# Passage provided
※
What a novel concept.
Earlier, The Atlantic decided to run interference for Karen Bass, Gavin Newsom, and all California Democrats by saying the policies that reduced L.A. to an ash heap were 'well-intentioned.' Imagine with me if you will that Exxon Mobil argued they meant well in the aftermath of the Exxon Valdez oil spill. That would've gone over like a lead balloon.
Charges were brought against Exxon and the ship's captain, John Hazelwood, for what it's worth.
But I digress.
Bari Weiss of The Free Press was on Fox News today, and she rightly argued that politicians have forgotten the most basic tenets of governance. Like Soon-Shiong, she's also correct. Their most fundamental purpose is the protection of citizens and the maintenance of infrastructure related to that purpose, like roads, fire, and police services. They've gotten away from that, and think they have the power to control our healthcare and even the lightbulbs we use in our homes.
They also spend their money on things that don't benefit the citizens of the state.
※
# Exercise prompt
According to the passage on California politicians and the L.A. fires, who was the captain of the Exxon Valdez against whom charges were brought?

# The data
※
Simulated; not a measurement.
{"formula": "NbPt3", "space_group": "Pmmn", "property": "surface energy and work function", "of": {"face": "(0 1 0)", "termination": "half a plane of Pt, with NbPt at 1.39 Å beneath it as cut"}, "method": {"name": "r²SCAN on a slab", "program": "dft", "known_error": "In our r²SCAN tests, work functions were 0.2 eV too low on average and up to 0.7 (37 faces of 16 crystals), and five elements' mean surface energies within 21% of measurement; compounds' are untested."}, "notes": ["The surface stress is rough: in our test on one face of a metal, it went from 0.8 to 1.9 N/m with the mesh and the thickness.", "The cut leaves half of one plane on each side, and a face that ends in a whole plane can have very different values.", "The cut breaks 26.7 Nb–Pt (2.78 to 2.85 Å) and 26.7 Pt–Pt (2.78 to 2.84 Å) bonds per nm², for the two new faces together.", "The slab is bare and stoichiometric. A learned potential (PET-OMat) chose its cut and starting positions, from which r²SCAN relaxed it. A reconstruction may have been missed, and no other thickness was tried.", "The values leave out spin–orbit coupling."], "values": {"surface_energy_J_per_m2": 2.32, "work_function_eV": 4.84, "tensile_surface_stress_averaged_over_directions_N_per_m": 2.1, "outer_atoms_move_out_from_slab_middle_A": {"Pt": -0.19}}, "structure": {"origin_choice": 2, "cell": {"a": 4.59, "b": 5.565, "c": 4.899}, "sites": [["Nb", "2a", 0.25, 0.25, 0.1581], ["Pt", "2b", 0.25, 0.75, 0.1591], ["Pt", "4e", 0.25, 0.5001, 0.665]], "relaxed_in": "r²SCAN", "starting_structure": "a calculated one from the Materials Project", "slab": {"atoms": 48, "thickness_A": 16.7, "surface_cell": {"a": 4.59, "b": 9.8, "gamma": 90.0}}}, "ground_state": {"method": "r²SCAN", "program": "dft", "energy_above_hull_meV_per_atom": 0, "magnetic_order": "none"}, "notes_on_the_results": {"notes": ["Another cut of this face gives 2.45 J/m², as the mean of its two sides."]}, "run_times": {"this_property": ["The learned potential PET-OMat, screening and relaxations of candidate slabs, 3 runs (at most 112 atoms): from 17 s (1 face) to 77 s (12 faces) on 16 vCPUs, summing to 2.0 min.", "r²SCAN relaxation in a fixed cell, 4 runs (cell with vacuum): from 99 s (24 atoms, 56 k-points, 4 steps) to 12 min (48 atoms, 32 k-points, 6 steps) on 16 vCPUs, summing to 22 min.", "r²SCAN single point, 8 runs: from 14 s (8 atoms, 1,680 k-points) to 3.5 min (48 atoms, 72 k-points, cell with vacuum) on 16 vCPUs, summing to 7.8 min.", "Together these used 8.5 vCPU-hours.", "These runs were for 4 cuts of its faces together."]}}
※
# Output
John Hazelwood